Here’s something cool. It is a Google service called “Street View” which – as the name suggests – allows you to look at the view you’d get were you standing on the street, in a number of major American cities.
Here is the street view of my old High School in Minnesota. A top place. The Alma Mater of Al Franken, as it happens.
The good news it that this service is coming to the United Kingdom soon. The cars are already on the street, and the cities are being photographed.
Unfortunately a pressure group called “Privacy International” is opposed to putting photographs of public scenes – ones that you could have viewed yourself by standing in the street in question at the time the photograph was taken – on the internet. They have complained to the Information Commissioner, and are trying to get the service blocked.
Simon Davis, the spokesman for the group told the BBC:
“We believe that a person’s soul resides in his image. If you take a photograph of a person, you have stolen their soul. They will never enter paradise, and will spend all eternity howling their hearts out, in the blackness of the void”
He added
“It ain’t natural. I’ve never held with this newfangled photograph thing. It is Satanic, I tell you. Satanic! What’s the Internet?”

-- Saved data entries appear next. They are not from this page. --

LAK on r2SCAN geometries run on amorphous InGaZnO4 of low density (5.24 g/cm³), Ga atom (bonded to 4 O; 3.80 Å from the defect) at an O vacancy holding one H (charge -1; as H on metal; the missing O was bonded to 1 Ga and 2 Zn; nearest metals Zn at 1.3 Å, Zn at 1.6 Å, Ga at 1.7 Å, In at 3.1 Å and Zn at 3.5 Å) (remark: such values missed their lab check; a learned potential made the glass; metals trap two of the electrons, and in HSE06 such forms are almost never as stable as charge +1) finished: quadrupole coupling C_Q of ⁷¹Ga = -19.7 MHz
r2SCAN meta-GGA run on amorphous gallium zinc oxide with an atomic Ga:Zn ratio of 5:1, Ga atom (neighbours O at 1.85, 1.88 and 1.93 Å; H at 1.64 Å; nearest metal Ga at 3.06 Å; 1.64 Å from the defect) at an O vacancy holding one H (charge +1; as H on metal; the missing O was bonded to 2 Ga and 1 Zn; nearest metals Ga at 1.9 Å, Ga at 2.0 Å, Ga at 3.2 Å, Ga at 3.3 Å and Zn at 3.5 Å) (remark: such values missed their lab check; a learned potential made the glass) finished: quadrupole coupling C_Q of ⁷¹Ga = 18.0 MHz, field-gradient asymmetry η = 0.36
HSE06 on r2SCAN geometries run on amorphous In-Ga-Zn-O (In:Ga:Zn = 1:2:1), Ga atom (bonded to 4 O; 3.67 Å from the defect) at an O vacancy (charge 0; the missing O was bonded to 2 Ga and 1 Zn; nearest metals Zn at 1.6 Å, Ga at 1.6 Å, Ga at 1.6 Å, Ga at 3.1 Å and Ga at 3.3 Å) (remark: such values missed their lab check; a learned potential made the glass; the sign means little, as η is near 1) finished: quadrupole coupling C_Q of ⁷¹Ga = 22.6 MHz
LAK on r2SCAN geometries run on amorphous In-Ga-Zn-O (In:Ga:Zn = 2:1:1), Ga atom (with a share of the trapped electrons; neighbours O at 1.89, 1.93, 2.01 and 2.31 Å; nearest metal Zn at 2.73 Å; 1.78 Å from the defect) at an O vacancy (charge 0; the missing O was bonded to 1 In, 1 Ga and 2 Zn; nearest metals In at 1.5 Å, Ga at 1.8 Å, Zn at 1.8 Å, Zn at 2.8 Å and Ga at 3.7 Å) (remark: such values missed their lab check; a learned potential made the glass) finished: quadrupole coupling C_Q of ⁷¹Ga = 19.3 MHz, field-gradient asymmetry η = 0.66
r2SCAN meta-GGA run on amorphous In-Ga-Zn-O (In:Ga:Zn = 1:4:1), Ga atom (neighbours O at 1.83, 1.86 and 1.89 Å; H at 1.56 Å; nearest metal Zn at 2.99 Å; 1.56 Å from the defect) at interstitial H (charge -1; as H on metal; nearest metals Ga at 1.6 Å, Ga at 2.5 Å, In at 2.7 Å, Ga at 2.9 Å and Ga at 3.4 Å) (remark: such values missed their lab check; a learned potential made the glass; usually not the lowest form at this charge) finished: quadrupole coupling C_Q of ⁷¹Ga = -20.7 MHz, field-gradient asymmetry η = 0.79
r2SCAN meta-GGA run on amorphous Ga2O3, Ga atom (bonded to 5 O; 3.40 Å from the defect) at interstitial H (charge -1; as a hydroxyl; nearest metals Ga at 2.4 Å, Ga at 2.4 Å, Ga at 2.8 Å, Ga at 3.2 Å and Ga at 3.4 Å) (remark: such values missed their lab check; a learned potential made the glass; metals trap two of the electrons, and in HSE06 such forms are almost never as stable as charge +1; includes a lasting rearrangement of the glass) finished: quadrupole coupling C_Q of ⁷¹Ga = -23.4 MHz, field-gradient asymmetry η = 0.42
HSE06 on r2SCAN geometries run on amorphous In-Ga-Zn oxide (In:Ga:Zn = 1:3:6), Ga atom (bonded to 4 O; to 5 O without the defect; 3.23 Å from the defect) at interstitial H (charge +1; as a hydroxyl; nearest metals Zn at 2.4 Å, Zn at 2.5 Å, Zn at 2.6 Å, Zn at 2.8 Å and Zn at 2.9 Å) (remark: such values missed their lab check; a learned potential made the glass; includes a lasting rearrangement of the glass) finished: quadrupole coupling C_Q of ⁷¹Ga = 24.2 MHz
LAK on r2SCAN geometries run on amorphous indium gallium oxide with an atomic In:Ga ratio of 1:1, Ga atom (bonded to 5 O; 2.51 Å from the defect) at interstitial H (charge -1; as a hydroxyl; nearest metals Ga at 2.5 Å, In at 2.6 Å, In at 2.8 Å, In at 2.9 Å and In at 3.0 Å) (remark: such values missed their lab check; a learned potential made the glass; metals trap two of the electrons, and in HSE06 such forms are almost never as stable as charge +1; includes a lasting rearrangement of the glass) finished: quadrupole coupling C_Q of ⁷¹Ga = -16.2 MHz
r2SCAN meta-GGA run on amorphous In-Ga-Zn-O (In:Ga:Zn = 2:2:1), Ga atom (bonded to 4 O at 1.85 to 1.90 Å), defect-free, quenched sample 3 (remark: such values missed their lab check; a learned potential made the glass; the sign means little, as η is near 1) finished: quadrupole coupling C_Q of ⁷¹Ga = 13.9 MHz, field-gradient asymmetry η = 0.95
LAK on r2SCAN geometries run on amorphous indium gallium oxide with an atomic In:Ga ratio of 1:5, Ga atom (bonded to 4 O; 2.83 Å from the defect) at an O vacancy holding two H (charge 0; as two H on metals; the missing O was bonded to 1 In and 3 Ga; nearest metals Ga at 2.1 Å, Ga at 2.1 Å, In at 2.3 Å, Ga at 2.8 Å and In at 3.5 Å) (remark: such values missed their lab check; a learned potential made the glass) finished: quadrupole coupling C_Q of ⁷¹Ga = 15.4 MHz
r2SCAN meta-GGA run on amorphous In-Ga-Zn-O (In:Ga:Zn = 2:1:2), Ga atom (bonded to 4 O; 3.35 Å from the defect) at interstitial H (charge -1; as H on metal; nearest metals Zn at 1.6 Å, Zn at 1.7 Å, Ga at 2.8 Å, Zn at 3.3 Å and Ga at 3.3 Å) (remark: such values missed their lab check; a learned potential made the glass; usually not the lowest form at this charge; the sign means little, as η is near 1) finished: quadrupole coupling C_Q of ⁷¹Ga = -12.1 MHz, field-gradient asymmetry η = 0.99
r2SCAN meta-GGA run on amorphous In-Ga-Zn oxide (In:Ga:Zn = 3:1:2), Ga atom (bonded to 5 O; 3.95 Å from the defect) at an O vacancy holding one H (charge -1; as H on metal; the missing O was bonded to 2 In, 1 Ga and 1 Zn; nearest metals Zn at 1.9 Å, Ga at 2.0 Å, In at 2.1 Å, In at 2.4 Å and Ga at 3.4 Å) (remark: such values missed their lab check; a learned potential made the glass; it may ionize in a larger cell; metals trap two of the electrons, and in HSE06 such forms are almost never as stable as charge +1) finished: quadrupole coupling C_Q of ⁷¹Ga = -22.9 MHz, field-gradient asymmetry η = 0.61
r2SCAN meta-GGA run on amorphous In-Ga-Zn-O (In:Ga:Zn = 1:3:2), Ga atom (bonded to 5 O; 3.93 Å from the defect) at an O vacancy holding one H (charge +1; as H on metal; the missing O was bonded to 2 In, 1 Ga and 1 Zn; nearest metals Ga at 1.7 Å, In at 2.1 Å, In at 2.6 Å, Zn at 2.6 Å and Ga at 3.7 Å) (remark: such values missed their lab check; a learned potential made the glass) finished: quadrupole coupling C_Q of ⁷¹Ga = -14.1 MHz, field-gradient asymmetry η = 0.61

Actually, he didn’t say that at all. What he did say was this:
In our view they need a person’s consent if they make use of a person’s face for commercial ends
In what sense it putting a picture, along with thousands of other pictures of people who may or may not be identifiable, who might be walking past at a particular time, “making use of a person’s face for commercial ends”? The presence of people in these photographs is incidental.
For that matter, how is this different from, you know, walking down the street and looking at people while you trundle around?
Most people would regard being in somebody else’s photograph as a trivial matter.
I very much hope that Privacy International fails. There’s quite enough facile regulation of ordinary life. Only lawyers and professional photograph retouchers would benefit from having a quango like the Information Commissioner requiring companies to scour every photograph they take for the faces of passers-by, in order to remove them.